Last post argued for measuring file system latency before blaming disks. Sometimes you do that and the disks stand implicated anyway: ext4slower prints lines, the cache hit ratio is fine, and the slow operations all bottom out in device I/O. Now the descent to the block layer is justified, and you arrive with a question (“why did these reads take 17 ms?”) instead of a suspicion. This post is about answering it: what the block layer does to your I/O on the way down, what iostat’s columns honestly mean, and why per-I/O tracing beats every average on this layer in particular.¹²

Part six of the series, and the layer where the latency numbers get big enough to matter on a human scale. Recall from post one that a rotational disk I/O is months to the CPU’s seconds.

What the Block Layer Does to Your I/O

Between the file system and the device driver, the kernel runs a sophisticated middleman. It merges adjacent requests, so sequential reads arriving separately leave as one larger I/O. It queues and schedules: since Linux 5.0 the multi-queue (blk-mq) design is the only one, born because a single shared request queue with a single lock became its own bottleneck once devices got fast enough to embarrass it. Per-CPU submission queues feed per-device dispatch queues, and a pluggable scheduler decides ordering: none for fast NVMe that needs no help, mq-deadline to cap starvation, bfq for fairness on desktops, kyber for latency targets.

Two consequences for analysis. First, the I/O count and sizes at this layer won’t match the file system’s. Merging deflates counts; metadata and RAID inflate them (a small RAID-5 write can trigger a read-modify-write cycle: read the stripe, recompute parity, write it back, and your 4 KB write became multiple I/O plus math).
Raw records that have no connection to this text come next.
I4/mcm W5Si3(110) on top of P3_221 SiO2(10-10)
functional: ML-r²SCAN+rVV10
shortest distance across: 1.9 Å

Pnnm FeP2(101) on top of I-42d CuInSe2(101)
functional: ML-r²SCAN+rVV10
shortest distance across: 2.3 Å

Pm-3m NiAl(110) on P6322 SrTa4O11(10-12)
functional: ML-r²SCAN+rVV10
shortest distance across: 1.8 Å

Ia-3 Sc2O3(100) on top of P-43m Cu3VS4(100)
functional: ML-r²SCAN+rVV10
shortest distance across: 1.8 Å

R-3m RbTbS2(10-14) on top of I-42m Cu2CdSnS4(001), lattice match 2
functional: ML-r²SCAN+rVV10
shortest distance across: 2.3 Å

I4/mmm Ba2SnO4(001) on top of Pnma Ca2SiO4(100), lattice match 2
functional: ML-r²SCAN+rVV10
shortest distance across: 2.3 Å

Pm-3m LaMg(100) on top of F-43m GaSb(110)
functional: ML-r²SCAN+rVV10
shortest distance across: 2.9 Å

P6_3/mmc Nd(0001) on top of P4_2/mnm RuO2(100)
functional: ML-r²SCAN+rVV10
shortest distance across: 2.2 Å

I-42d MgSiAs2(001) on top of P6_3mc ZnO(11-20)
functional: ML-r²SCAN+rVV10
shortest distance across: 1.8 Å

R-3m Bi2Te3(0001) on top of P6_3/mmc Co(10-10)
functional: ML-r²SCAN+rVV10
shortest distance across: 2.5 Å

Fm-3m RbF(100) on top of P2_1/c Ca3WO6(010)
functional: ML-r²SCAN+rVV10
shortest distance across: 2.3 Å

Fm-3m Ni(110) on top of Fm-3m CdF2(110), lattice match 2
functional: ML-r²SCAN+rVV10
shortest distance across: 2.0 Å

Fm-3m HfN(100) on top of P-4m2 InGaSb2(100) [zincblende (110)]
functional: ML-r²SCAN+rVV10
shortest distance across: 2.9 Å

C2/m CuAl(001) on P63/mmc Nb2GaC(0001)
functional: ML-r²SCAN+rVV10
shortest distance across: 2.6 Å

Pmn2_1 Cu2ZnSiS4(010) on top of Pnma Ca2Si(001)
functional: ML-r²SCAN+rVV10
shortest distance across: 2.2 Å

Fm-3m HfO2(110) on top of Fd-3m Ge(110)
functional: ML-r²SCAN+rVV10
shortest distance across: 1.9 Å

Pm-3m TiRu(111) on top of R-3 BaSnF6(11-20)
functional: ML-r²SCAN+rVV10
shortest distance across: 2.0 Å

Fm-3m Au(111) on top of Cmc2_1 Zn2PN3(100)
functional: ML-r²SCAN+rVV10
shortest distance across: 2.4 Å

Fm-3m Cu(111) on Pa-3 MgTe2(100)
functional: ML-r²SCAN+rVV10
shortest distance across: 2.5 Å

Fmmm Cs2P3(111) on top of Pm-3m VRh3(100)
functional: ML-r²SCAN+rVV10
shortest distance across: 2.4 Å

P3121 BeF2(10-11) on R-3m Sr2NI(10-14), fit 2
functional: ML-r²SCAN+rVV10
shortest distance across: 1.7 Å

C2/m TaSb2(20-1) on top of R-3m CaCN2(01-12)
functional: ML-r²SCAN+rVV10
shortest distance across: 2.4 Å

Pnma GdGaO3(001) on top of R3m KNO3(11-20)
functional: ML-r²SCAN+rVV10
shortest distance across: 2.3 Å

P2_1/m TiS3(001) on top of P6_3/mmc SrCuAs(11-20), lattice match 3
functional: ML-r²SCAN+rVV10
shortest distance across: 2.3 Å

Second, latency at this layer has two components, time queued in the OS and time on the device. Conflating them points fixes in the wrong direction, and most tools conflate them.

Reading iostat Honestly

iostat -sxz 1 is line six of the 60-second checklist, and three of its columns do the heavy lifting: await (average time per I/O, queue plus service), aqu-sz (average queue length), and %util (fraction of time the device was doing anything).

Each needs an asterisk. await is an average, and this post’s whole argument is that block I/O averages hide the story. aqu-sz above zero sustained means queueing, which is your saturation signal. And %util, the most-quoted number, is the least trustworthy:

It’s an interval summary, so bursty I/O (write-back flushes from the file systems post arrive precisely in bursts) can hide a saturated second inside a calm-looking average. Worse, on anything virtual the number can be outright misleading. A “disk” that’s really a RAID volume or cloud block storage reports 100% busy when some underlying device was always busy, while other spindles sit idle and the volume could absorb plenty more. The reverse error happens too: a controller with a write-back cache acks writes instantly, showing a nearly idle device while the physical disks behind it churn for seconds afterward. On modern infrastructure, treat %util as a hint and queue depth plus latency as the facts.
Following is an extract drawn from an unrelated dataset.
Values estimated by a neural network for known or invented materials

ML-r²SCAN+rVV10 with HSE06 band edges run on ordered MgGa1.875Al0.125SiAs4 (I-4), arsenic-site vacancy, in the growth limit that most favours this defect (remark: further charges may be stable) finished: defect formation enthalpy with the Fermi energy at midgap = 2.58 eV
ML-r²SCAN+rVV10 run on (10-1)-oriented RbLi2(OH)3 surface (P21/m), from the bulk band edges finished: ionization potential (IP) = 4.72 eV
ML-DFT-r2SCAN run on (001)-oriented Zr2AlSi surface (Amm2) finished: surface energy γ = 1.86 J m⁻²
ML-DFT-HSE06 run on CuNb3O8 (P21/c), chromium on the copper site (remark: further charges may be stable) finished: transition level ε(+1/0) measured from the VBM = 1.34 eV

Distributions, Not Averages

The case for histograms is stronger at the block layer than anywhere else in this series, because device latency is structurally multimodal: an on-device cache hit and a seek are different physical events with different costs, and an SSD quietly doing internal garbage collection produces a third population. An average melts all of them into a number that describes none of them. biolatency instruments block I/O completion and shows the shape. Here, ten seconds on a production Hadoop instance:

# biolatency 10 1
Tracing block device I/O... Hit Ctrl-C to end.
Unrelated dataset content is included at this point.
# ML estimates for materials that may not exist

ML-r2SCAN meta-GGA predicts that the (10-1) surface of Li2GeO3 (C2/m) has a specific surface energy of 0.88 J m-2.
ML-r2SCAN meta-GGA gives the Zn₄W₃TeO₁₆ (221̄) surface (C2) a specific surface energy of 0.78 J m-2.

     usecs               : count      distribution
        64 -> 127        : 15       |                                        |
       128 -> 255        : 4475     |************                            |
       256 -> 511        : 14222    |****************************************|
       512 -> 1023       : 12303    |**********************************      |
      1024 -> 2047       : 5649     |***************                         |
      2048 -> 4095       : 995      |**                                      |
      4096 -> 8191       : 1980     |*****                                   |
      8192 -> 16383      : 3681     |**********                              |
     16384 -> 32767      : 1895     |*****                                   |

Two populations in plain sight: the bulk completing in 128–2048 µs, and a second hump out at 8–32 milliseconds. The mean of this distribution is about a millisecond and a half, a number that describes neither the fast mode nor the slow one, and would have told you the disk was fine. The second hump is thousands of I/O per ten seconds taking 10–100× longer than the rest; if a latency-sensitive application sits upstream, that hump is the complaint.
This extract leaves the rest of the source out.